In 1993, Karl Watkins, an electrician, was jailed for having sex with pavements in Redditch, Worcs.
 
#3
exnorthener said:
i am at a loss with this one though!!

In 1993, Karl Watkins, an electrician, was jailed for having sex with pavements in Redditch, Worcs.
He was giving them a good laying.
 
#5
Last year, Robert Stewart was placed on probation for three years after being caught trying to have sex with a bicycle.

The 51-year-old was naked from the waist down when two cleaners walked in on him at the Aberley House Hostel in south west Scotland.

He paused only to ask, "What is it, hen?", before continuing to "move his hips back and forth as if to simulate sex".

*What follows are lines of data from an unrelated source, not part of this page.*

Estimates, from a fitted model

ML-estimated band gap [eV]
KSrCClO3 = 6.19
RbGa(CO₃)(OH)₂ = 5.60
Ca₀.₁Mg₀.₉SF₀.₀₆ = 4.72
Gd2Al3P5 = 1.37
Sn0.28Ge0.72Se = 1.00
Li₂Sn₀.₈₅Pb₀.₁₅O₃ = 4.02
NaTbSe₂ = 2.96
Ag4Sb2Br3 = 1.56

{"compound": "At3CaNa", "space_group": "R3c, no. 161", "method": "ML-r2SCAN", "estimated band gap [eV]": 3.69}
{"compound": "Ag3Ba4Cu", "space_group": "P6/m, no. 175", "method": "ML-r2SCAN", "estimated band gap [eV]": 0.00}
{"compound": "YV2CrOs2", "space_group": "C2", "method": "ML-r2SCAN", "estimated band gap [eV]": 0.00}
{"compound": "MnTaTe5", "space_group": "Cmcm, no. 63", "method": "ML-r2SCAN+rVV10", "estimated band gap [eV]": 0.00}
{"compound": "B6CoIr4Pt10V", "space_group": "Pm, no. 6", "method": "ML-r2SCAN", "estimated band gap [eV]": 0.00}
{"compound": "HfN2Th", "space_group": "I4_1/amd, no. 141", "method": "ML-r2SCAN", "estimated band gap [eV]": 0.00}
{"compound": "AsCs2CuO4", "space_group": "P3_1, no. 144", "method": "ML-r2SCAN", "estimated band gap [eV]": 2.48}
{"compound": "C12H8I2Br2", "space_group": "P-1, no. 2", "method": "ML-r2SCAN+rVV10", "estimated band gap [eV]": 2.92}
{"compound": "Al5PdSr", "space_group": "P4/mmm, no. 123", "method": "ML-r2SCAN", "estimated band gap [eV]": 0.00}
{"compound": "Cl2I4MoRb2", "space_group": "C2/m, no. 12", "method": "ML-r2SCAN+U+rVV10", "estimated band gap [eV]": 0.58}
{"compound": "Sc3RuGa3", "space_group": "C2/m", "method": "ML-r2SCAN", "estimated band gap [eV]": 0.00}
{"compound": "Ba3O5Zr", "space_group": "I-42m, no. 121", "method": "ML-r2SCAN", "estimated band gap [eV]": 3.34}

NbTl$_3$As$_6$O$_{19}$ [No. 161] by ML-DFT (r2SCAN) -> elastic shear modulus 20.3 GPa
Ba$_8$Pt$_3$Bi$_3$ [No. 146] by ML-r²SCAN+rVV10 -> elastic shear modulus 12.8 GPa
Mg$_8$ZnS$_9$ [No. 148] by ML-DFT (r2SCAN) -> elastic shear modulus 54 GPa
Zn$_2$Sn$_4$Sb$_3$Au$_{12}$ [No. 35] by ML-DFT (r2SCAN) -> elastic shear modulus 20.4 GPa
Ba$_{18}$Al$_3$CrO$_{24}$ [No. 7] by ML-r²SCAN+U -> elastic shear modulus 33.6 GPa
Mg$_2$MnSn$_3$(PO$_4$)$_6$ [No. 146] by ML-r²SCAN+U -> elastic shear modulus 54 GPa
Sr$_2$Pt$_5$Ga$_4$ [No. 69] by ML-DFT (r2SCAN) -> elastic shear modulus 45.0 GPa
Ta$_4$Sc$_9$La$_7$ [No. 123] by ML-DFT (r2SCAN) -> elastic shear modulus 26.4 GPa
Estimates from a network trained on simulations for materials that may not exist (not calculations)

ScZn2 (space group C2/c, #15) by ML-r2SCAN -> bulk modulus B 85 GPa
Ca2RhSnO6 (space group P21/c) by ML-r2SCAN -> bulk modulus B 172 GPa
Ta2Mn2Te2O11 (space group P2) by ML-r2SCAN+U -> bulk modulus B 73 GPa
Ti4RuOs3 (space group Im-3m) by ML-r2SCAN -> bulk modulus B 256 GPa
CsCuUTe3 (space group Cmcm, #63) by ML-r2SCAN+rVV10 -> bulk modulus B 24 GPa
Ca9LaZn3Ag16 (space group P-6, #174) by ML-r2SCAN -> bulk modulus B 51 GPa
Ba2(AsO4)F (space group Pnnm, #58) by ML-r2SCAN -> bulk modulus B 60 GPa
Ca4SiP (space group I4_1/amd, #141) by ML-r2SCAN -> bulk modulus B 43 GPa
Ba5ZnIn2 (space group I4/mcm, #140) by ML-r2SCAN -> bulk modulus B 17 GPa
Ca3Ta3Be3Si11Sn8 (space group Cmcm) by ML-r2SCAN -> bulk modulus B 86 GPa
Mg2Sc2In7Rh (space group Pc, #7) by ML-r2SCAN -> bulk modulus B 63 GPa
K2NaHgF6 (space group P-1, #2) by ML-r2SCAN -> bulk modulus B 36 GPa
K8Sr3Os4PbO24 (space group P4/nmm) by ML-r2SCAN -> bulk modulus B 63 GPa
ZrMnFe2 (space group P4/mmm, #123) by ML-r2SCAN -> bulk modulus B 107 GPa
Ni3VTe2S2 (space group Cmm2, #35) by ML-r2SCAN -> bulk modulus B 42 GPa
Y4GeTe3 (space group Cmmm, #65) by ML-r2SCAN+rVV10 -> bulk modulus B 66 GPa
La9Mn3Al6Ni13 (space group C2/m, #12) by ML-r2SCAN -> bulk modulus B 80 GPa
Y4RuRh (space group C2/c) by ML-r2SCAN -> bulk modulus B 62 GPa
ordered BaIr2P1.5As0.5 (space group P-3m1, #164) by ML-r2SCAN+rVV10 -> bulk modulus B 118 GPa
AcPaTiV3Br3O7 (space group P-1, #2) by ML-r2SCAN -> bulk modulus B 61 GPa
Mn4NbV2Ir6Rh (space group Cm, #8) by ML-r2SCAN -> bulk modulus B 233 GPa
Y3Pd5 (space group Pnma) by ML-r2SCAN -> bulk modulus B 108 GPa
C10H11ZrO4 (space group P-1) by ML-r2SCAN+rVV10 -> bulk modulus B 12 GPa
Mg6ZnIn5 (space group P2/m, #10) by ML-r2SCAN -> bulk modulus B 47 GPa
Sc3ReO (space group C2/m, #12) by ML-r2SCAN -> bulk modulus B 122 GPa
Sc2RhAg2 (space group I4/mmm, #139) by ML-r2SCAN -> bulk modulus B 109 GPa
Ca2MgPd4Ga3 (space group P-4m2, #115) by ML-r2SCAN -> bulk modulus B 87 GPa
CuGaS2 (space group I-42d) by ML-r2SCAN -> bulk modulus B 86 GPa
MgCl2 (space group P-3m1) by ML-r2SCAN+U+rVV10 -> bulk modulus B 17 GPa
Ta4Ge (space group Pm-3n, #223) by ML-r2SCAN -> bulk modulus B 208 GPa
YAg4Al2 (space group I4/mmm, #139) by ML-r2SCAN -> bulk modulus B 101 GPa
CaPtGaSn2 (space group I-4m2, #119) by ML-r2SCAN -> bulk modulus B 73 GPa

# A fitted model's guesses for materials that may not exist (not calculations)

Compound  Space group  Functional  Elastic constant C12 [GPa]
tetragonal W₂MnRh₉  P4/mmm, No. 123  ML-DFT-r2SCAN  196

Estimates, from a fitted model

For each compound: ML-estimated band gap [electron-volts]; ML-estimated volume per atom [Å³]; ML-estimated Debye θ [K]
Nb₀.₀₄Ag₂Bi₀.₉₆O₃, 1.44 15.24 198
Ce₀.₀₅Yb₀.₉₅Se, 1.33 25.8 238
Gd₂MgSe₄, 2.48 27.6 213
HfCuN₂, 1.54 11.70 399
RhBr₂.₂₅I₀.₇₅, 1.40 27.8 144
KYTe₂, 2.44 35.0 200
BaV₂MnO₈, 1.51 13.94 360
Na₂Sn₂Hg₃Se₈, 1.81 28.7 137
| Formula | Space group | Case | Method | Remark | Result |
|---|---|---|---|---|---|
| tetragonal Sc<sub>2</sub>BC<sub>2</sub>(110) slab | #139 | - | an ML model of the study of adsorption in HSE06+D4 (starting from r2SCAN's structures) | - | adsorption energy of CO by HSE06+D4 -1.7 eV |
| tetragonal Pt<sub>4</sub>Au<sub>4</sub>Ge | #139 | - | ML-r2SCAN meta-GGA | - | plasma frequency 5.7 eV |
| tetragonal TaTiS | #129 | - | ML-r2SCAN meta-GGA | - | estimated band gap 0.0 eV |
| orthorhombic ordered MnAs<sub>0.5</sub>P<sub>0.5</sub>(111) slab | #63 | - | ML-r2SCAN meta-GGA | - | work function 4.6 eV |
| trigonal CsNaPbCl<sub>6</sub> | #149 | - | ML-r2SCAN meta-GGA | - | hole mass 17 m_e |
| SnO (001) on top of Si<sub>2</sub>CN<sub>4</sub> (100) | - | - | ML-r2SCAN+rVV10 | this method failed a lab check | work of separation 0.5 J/m² |
| orthorhombic CaPd<sub>3</sub>Pt<sub>2</sub> | #65 | - | ML-HSE06 hybrid DFT | - | estimated band gap 0.0 eV |
| KBiS<sub>2</sub> (11-20) on top of TiSi (001) | - | - | ML-r2SCAN+rVV10 | this method failed a lab check | work of separation 1.3 J/m² |
| trigonal Sc<sub>4</sub>CuV<sub>3</sub> | #144 | - | ML-r2SCAN meta-GGA | - | formation energy 0.0 eV per atom |
| orthorhombic Sc<sub>3</sub>WO<sub>6</sub> | #73 | Cu interstitial | an ML model of the study of a defect (r2SCAN, against HSE06's band edges) | further charges may be stable | defect's formation energy in mid-gap, under the growth that favours it 2.7 eV |
| tetragonal CaK<sub>4</sub>Te<sub>3</sub> | #140 | - | ML-HSE06 hybrid DFT | - | formation energy -1.3 eV per atom |
| CrN (100)/CuGaS<sub>2</sub> (101) interface, lattice match 2 | - | - | ML-r2SCAN+rVV10 with HSE06 band edges | - | valence offset (film less substrate) 0.2 eV |
| a-Si<sub>13</sub>As<sub>44</sub>Sb<sub>10</sub>S<sub>33</sub> (at.%) | - | - | ML-r2SCAN+D3 | a learned potential made the glass | formation energy -0.2 eV/atom |
| BaSe (100) on top of ilmenite-type CaSnO<sub>3</sub> (0001) | - | - | ML-r2SCAN+rVV10 | this method failed a lab check | work of separation 0.6 J/m² |
| monoclinic BaZnSi<sub>2</sub>O<sub>6</sub>(110) slab | #15 | from the bulk band edges | ML-r2SCAN meta-GGA | - | ionization potential 7.3 eV |
| rhombohedral Mg<sub>2</sub>AlZn<sub>4</sub>GaSe<sub>8</sub> | #166 | - | ML-HSE06 hybrid DFT | - | estimated band gap 1.3 eV |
# Learned estimates of DFT results for materials that may not exist

Calculations on the monoclinic BaRbCl2F (1 0 -1) surface (P21/m) (from the bulk band edges) with ML-r2SCAN yield an E_vac − E_CBM of 1.1 eV.
With ML-HSE06, we obtain for the (1 0 1) surface of tetragonal scandium vanadium oxide (ScVO4) (I41/amd) (from the bulk band edges) an E_vac − E_CBM of 3.5 eV.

Within ML-r2SCAN+SOC, Ca5SeO4 [C2/m, no. 12] is found to have a k-linear conduction-band spin-splitting coefficient of 0.0000 eV Å.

# ML estimates (not calculations)

Compound  Method  Remark  Modulus of elasticity [GPa]
amorphous Co73Fe16B11  ML-DFT-r2SCAN  a learned potential made the glass; the modulus is about 15% above a fully relaxed glass's  162
amorphous Ge35Sb17Te24Se24  ML-r²SCAN+rVV10  a learned potential made the glass  27
amorphous O20Si38N42 (2.934 g/cc)  ML-r²SCAN+rVV10  a learned potential made the glass  271
amorphous Ta35Zr33Ti19Hf13 oxide  ML-r²SCAN+rVV10  a learned potential made the glass  117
Values estimated by a neural network for possibly hypothetical materials (not calculations):

We ran an ML model of a dielectric-dependent hybrid with spin–orbit coupling on the junction between β-Ga1.5Al0.5O3 and β-Al0.75In0.5Ga0.75O3 grown on β-Al0.25Ga1.75O3(−201) (remark: this method failed a lab check) and found that its conduction band offset (β-Al0.75In0.5Ga0.75O3 relative to β-Al0.5Ga1.5O3) is -0.19 eV.

When the junction between Ca0.5Sr0.5SnO3 and PbSn0.25Zr0.75O3 grown on SrTiO3(001) is calculated with an ML model of a dielectric-dependent hybrid with spin–orbit coupling (remark: this method failed a lab check), the conduction band offset (PbZr0.75Sn0.25O3 relative to Sr0.5Ca0.5SnO3) is -0.34 eV.

We ran an ML model of a dielectric-dependent hybrid with spin–orbit coupling on β-Al1.25Ga0.75O3/β-Ga2O3 on β-Y2O3(010) (remark: this method failed a lab check) and found that its conduction band offset (β-Ga2O3 relative to β-Al1.25Ga0.75O3) is -1.23 eV.

We ran an ML model of a dielectric-dependent hybrid with spin–orbit coupling on the junction between SrTi0.5Sn0.5O3 and Bi0.5Y0.5ScO3 grown on LaGa0.25Sc0.75O3(001) (remark: this method failed a lab check) and found that its conduction band offset (Y0.5Bi0.5ScO3 relative to SrSn0.5Ti0.5O3) is 0.21 eV.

# Learned estimates of DFT results for known or invented materials

compound & symmetry & method & effective mass of electrons [m₀] \\
\hline
monoclinic Ca$_2$GdWO$_6$ & C2/m, #12 & ML-r²SCAN+U & 1.1 \\
rhombohedral ZnGaNS & R3m, #160 & ML-HSE06 with spin-orbit coupling where it matters, over all directions & 0.20 \\
Ge23H16O & P-1 & ML-r²SCAN+rVV10 & 0.4 \\
tetragonal Nd$_5$As$_2$O$_{10}$F & I4/mmm, #139 & ML-r²SCAN & 0.9 \\
monoclinic SnO(SeO$_4$) & C2/c, #15 & ML-HSE06 with spin-orbit coupling where it matters, over all directions & 0.4 \\
K2TlYCl6 & R3 & ML-r²SCAN+rVV10 & 2.0 \\
monoclinic CaMg$_{15}$Ti$_2$FeO$_{20}$ & Cc, #9 & ML-r²SCAN+U & 7 \\
orthorhombic Cs8LiAsS4F6 & Pmc21, orthorhombic & ML-r²SCAN+rVV10 & 1.9 \\
CuU3O10 & P-1 & ML-r²SCAN & 12 \\
monoclinic BiMgS$_2$Cl & C2/m, #12 & ML-r²SCAN+rVV10 & 0.5 \\
monoclinic Rb$_4$ZrMo$_4$O$_{16}$ & C2/c, #15 & ML-r²SCAN & 7 \\
monoclinic RhY3SeS5 & #15 & ML-r²SCAN+rVV10 & 0.7 \\
NaTlSc2S4 & P-6m2 & ML-r²SCAN & 1.0 \\
AgZnCaAlS4 & P21/c & ML-r²SCAN, without spin-orbit coupling, over all directions & 0.3 \\
NbO(VO4) & Pnma & ML-r²SCAN & 0.8 \\
hexagonal molybdenum difluoride dioxide (MoO$_2$F$_2$) & P6$_3$, #173 & ML-r²SCAN+rVV10 & 3 \\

Task: estimate the ML-r2SCAN with HSE06's shift result for amorphous Ni80Hf20 oxide (remark: a learned potential made the glass; this method failed a lab check).
Answer: estimated Tauc bandgap E$_g$ 4.27 eV

Q: What does ML-r2SCAN with HSE06's shift give for Nb$_{0.8}$Si$_{0.2}$O$_x$N$_y$ glass (N/(N+O) = 0.1) (remark: a learned potential made the glass; this method failed a lab check)?
A: The estimated Tauc bandgap E$_g$ is 3.80 eV.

Neural-network predictions for real and hypothetical materials (not first-principles results)

- VCo2Pd3 [P4/mmm, No. 123], neutral vanadium monovacancy, V-rich growth conditions: ML-r²SCAN ΔEf 1.9 eV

* HfS2(0001)/BeSe(110), coincidence cell 2: ML-r²SCAN+rVV10 with HSE06 band edges CBO (HfS2 relative to BeSe) -1.91 eV
* P4mm BaTiO3(100) on Fm-3m BaO(100): ML-r²SCAN+rVV10 with HSE06 band edges CBO (BaTiO3 relative to BaO) -0.23 eV
* Fe3Al2Si3(001)/GaP(110): ML-r²SCAN+rVV10 with HSE06 band edges CBO (Fe3Al2Si3 relative to GaP) -0.56 eV
* Na2Se(110)/InGaN2(010) [wurtzite (10-10)], coincidence cell 2: ML-r²SCAN+rVV10 with HSE06 band edges CBO (Na2Se relative to InGaN2) 0.71 eV
* Ba2SnO4(001)/RbErO2(0001): ML-r²SCAN+rVV10 with HSE06 band edges (remark: 4f levels left out) CBO (Ba2SnO4 relative to RbErO2) -3.46 eV
* CuScS2(11-20)/BaTe(100): ML-r²SCAN+rVV10 with HSE06 band edges CBO (CuScS2 relative to BaTe) -0.07 eV
* RbNdS2(0001)/BaSnO3(110): ML-r²SCAN+rVV10 with HSE06 band edges (remark: 4f levels left out) CBO (RbNdS2 relative to BaSnO3) 3.23 eV
* ScNbO4(010)/cubic HfO2(111): ML-r²SCAN+rVV10 with HSE06 band edges CBO (ScNbO4 relative to HfO2) -0.90 eV
* Pn-3m SiC2N4(100) on Pnma YCuS2(100): ML-r²SCAN+rVV10 with HSE06 band edges CBO (SiC2N4 relative to YCuS2) 1.36 eV
* Zr2N2S(0001)/ZnGa2S4(100): ML-r²SCAN+rVV10 with HSE06 band edges CBO (Zr2N2S relative to ZnGa2S4) -0.61 eV
* I-42m Cu2CdSnTe4(101) on Fm-3m CaS(100): ML-r²SCAN+rVV10 with HSE06 band edges CBO (Cu2CdSnTe4 relative to CaS) -1.53 eV
* ZnAl2O4(111)/Cu2ZnSnS4(100): ML-r²SCAN+rVV10 with HSE06 band edges CBO (ZnAl2O4 relative to Cu2ZnSnS4) 3.14 eV
* Pbca PdS2(001) on Pm-3m SrTiO3(110), fit 2: ML-r²SCAN+rVV10 with HSE06 band edges CBO (PdS2 relative to SrTiO3) -0.64 eV
* Ta2O5(110)/Sr2TiO4(001): ML-r²SCAN+rVV10 with HSE06 band edges CBO (Ta2O5 relative to Sr2TiO4) 1.12 eV
* P42/mnm TiO2(100) on P-6m2 InSe(0001): ML-r²SCAN+rVV10 with HSE06 band edges CBO (TiO2 relative to InSe) -0.28 eV
* GeSe(100)/ZnSnAs2(110): ML-r²SCAN+rVV10 with HSE06 band edges CBO (GeSe relative to ZnSnAs2) 0.63 eV
* Fm-3m LiBr(100) on Fm-3m Rb2Se(110): ML-r²SCAN+rVV10 with HSE06 band edges CBO (LiBr relative to Rb2Se) 1.49 eV
* P63/mmc LiO(11-20) on R-3m NaTmS2(10-14): ML-r²SCAN+rVV10 with HSE06 band edges (remark: 4f levels left out) CBO (LiO relative to NaTmS2) -0.28 eV
* R3m Ga3PO7(11-20) on Pnma CaSnO3(010): ML-r²SCAN+rVV10 with HSE06 band edges CBO (Ga3PO7 relative to CaSnO3) 0.87 eV
* K3P(0001)/SrIn2P2(0001): ML-r²SCAN+rVV10 with HSE06 band edges CBO (K3P relative to SrIn2P2) -0.58 eV
* KZnF3(100)/ScAuSn(100): ML-r²SCAN+rVV10 with HSE06 band edges CBO (KZnF3 relative to ScAuSn) 0.97 eV
* Mg2Sn(111)/Th3N4(0001): ML-r²SCAN+rVV10 with HSE06 band edges CBO (Mg2Sn relative to Th3N4) -0.47 eV
* Fd-3m Ag2MoO4(111) on F-43m GaSb(110): ML-r²SCAN+rVV10 with HSE06 band edges CBO (Ag2MoO4 relative to GaSb) 0.95 eV
* F-43m AlSb(110) on C2/c Bi2Se3O10(100): ML-r²SCAN+rVV10 with HSE06 band edges CBO (AlSb relative to Bi2Se3O10) -0.02 eV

At the ML-r2SCAN level, MnGa2Au8 (space group C2/m) shows a ρλ product along the least favorable axis of 18.4 ×10⁻¹⁶ Ω m².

Machine-learning estimates for known or invented materials:

* BeSiP2 (space group Pmc21), temperature: 300: ML-r²SCAN isotopically pure average lattice thermal conductivity at 300 K (r2SCAN, BTE) 124 W/m·K
* hexagonal Zr5Ga4 (space group P6_3/mcm), (10-10) facet: ML-r²SCAN H adsorption energy (r2SCAN) -1.3 eV
* In0.3125Ga0.6875As0.9375P0.0625–Al0.875In0.125Sb heterointerface, pseudomorphic on InP(001): ML-HSE06+SOC (remark: this method failed a lab check) valence band offset (first layer relative to the second layer) -0.5 eV
* Zr3CoB7 (space group Cmcm), neutral B vacancy, B-rich: ML-r²SCAN E_form 1.5 eV
* AuTi on amorphous HfO2: ML-r²SCAN (remark: a learned potential made the glass) ideal work of separation with unrelaxed surfaces 2.9 J/m2
* cubic Bi3Ga5O12 (space group Ia-3d), interstitial H: an ML model of the study of a defect (r2SCAN, against HSE06's band edges) (remark: further charges may be stable) formation energy of the defect with the Fermi level at mid-gap, under growth conditions that favour it 1.1 eV
* ErZn12 contact to In2AsP(110): ML-r²SCAN interfacial energy 0.6 J/m2
* ZnTe0.5S0.5–Zn0.375Mg0.625S0.5625Te0.4375 heterointerface, pseudomorphic on GaAs(001): ML-HSE06+SOC (remark: this method failed a lab check) valence band offset (first layer relative to the second layer) 0.2 eV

Compound & Functional & Remark & Valence band discontinuity ΔE$_v$ (positive if higher in In$_{0.5}$Al$_{0.5}$As) [eV] \\
\hline
In$_x$Al$_{1-x}$As (x = 0.5)/InP, (110) orientation, at the in-plane lattice constant of GaSb & ML-HSE06 + spin-orbit coupling & this method failed a lab check & 0.15 \\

# ML estimates for materials that may not exist (not calculations)

Crystal & Space group & Method & Largest harvesting figure [GPa] \\
\hline
monoclinic C$_{13}$H$_{13}$ClN$_2$O$_3$ & P2$_1$ & ML-r2SCAN meta-GGA & 0.31 \\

How do you exactly have sex with a Bicycle? 8O
 
#7
exnorthener said:
i am at a loss with this one though!!

In 1993, Karl Watkins, an electrician, was jailed for having sex with pavements in Redditch, Worcs.
I wondered about that, too.I can't find anything about that case. It is chuckled about in forums, similar to this, and added as a last sentence to various reports of similar behaviour, such as this from the Sun.
 
#9
British Transport Police Detective Inspector Dave Crinnion, who investigated, said: "I saw the goat the next day ? it did not seem too upset but it is difficult to tell."
Genius
 
#10
In a book that I...er...found, T'he Fortean times of Strange Sex', there was a guy who was having sex with a chicken and a boulder fell on top of him killing him and the chicken. There was a photo of their bodies in the book, him with his kecks down (he had a mustache as well, if that means anything) and the poor chicken, both crushed under this boulder. I think he was American, and I think the chicken was as well...
 
#11
For gods sake..first of all you cant have sex with a bicycle, now a lamppost is off limits. Just what inanimate objects are we allowed to do???
 
#13
drain_sniffer said:
For gods sake..first of all you cant have sex with a bicycle, now a lamppost is off limits. Just what inanimate objects are we allowed to do???
I'm pretty sure jelly is still ok... but a bag full of worms might not be.
 
#14
#15
Bikes? Hoovers? Lamp-posts?
WTF?
Has Britain run out of sheep?
 
#17
They're out of season... plus all the pretty ones are ready for lambing...
Outstanding, more nubile young one on the way!
 

CplFoodspoiler

War Hero
Book Reviewer
#18
Man convicted of sex with a goat

Why is the fact he is a chef, albeit an unemployed one, of any concern? However, I know plenty of chefs (but no goats) who would think nothing strange of his behaviour. But GAY too! And he picked on a poor nanny perhaps billy goat was not available? How many camera phones were used BEFORE 'disgusted of Hull' called the police? I had to laugh that it was the Dog section that got him. Animal solidarity!
 
#19
CplFoodspoiler said:
had to laugh that it was the Dog section that got him. Animal solidarity!
Indeed, thought that was amusing too... noted that he was initially arrested by the Dog Section... then.....

As an interesting aside. A bloke in our town got p1ssed and fell arrse first onto a rose bush... nearly killed the poor fekker... spent weeks in intensive care.

For months afterwards the local plod were going around looking for sexual deviants... what ever floats your boat - who am I to judge?
 
#20
How did the Madness song go?

"Oh, Lovestruck, I've fallen for a lamppost,
Giving her my utmost, spilling out my deepest feelings.
Lovestruck, I've fallen for a lamppost,
Giving her my utmost, spilling out my deepest feelings.
Now all I want to do is snuggle up to you.
A night-cap in the early morning dew."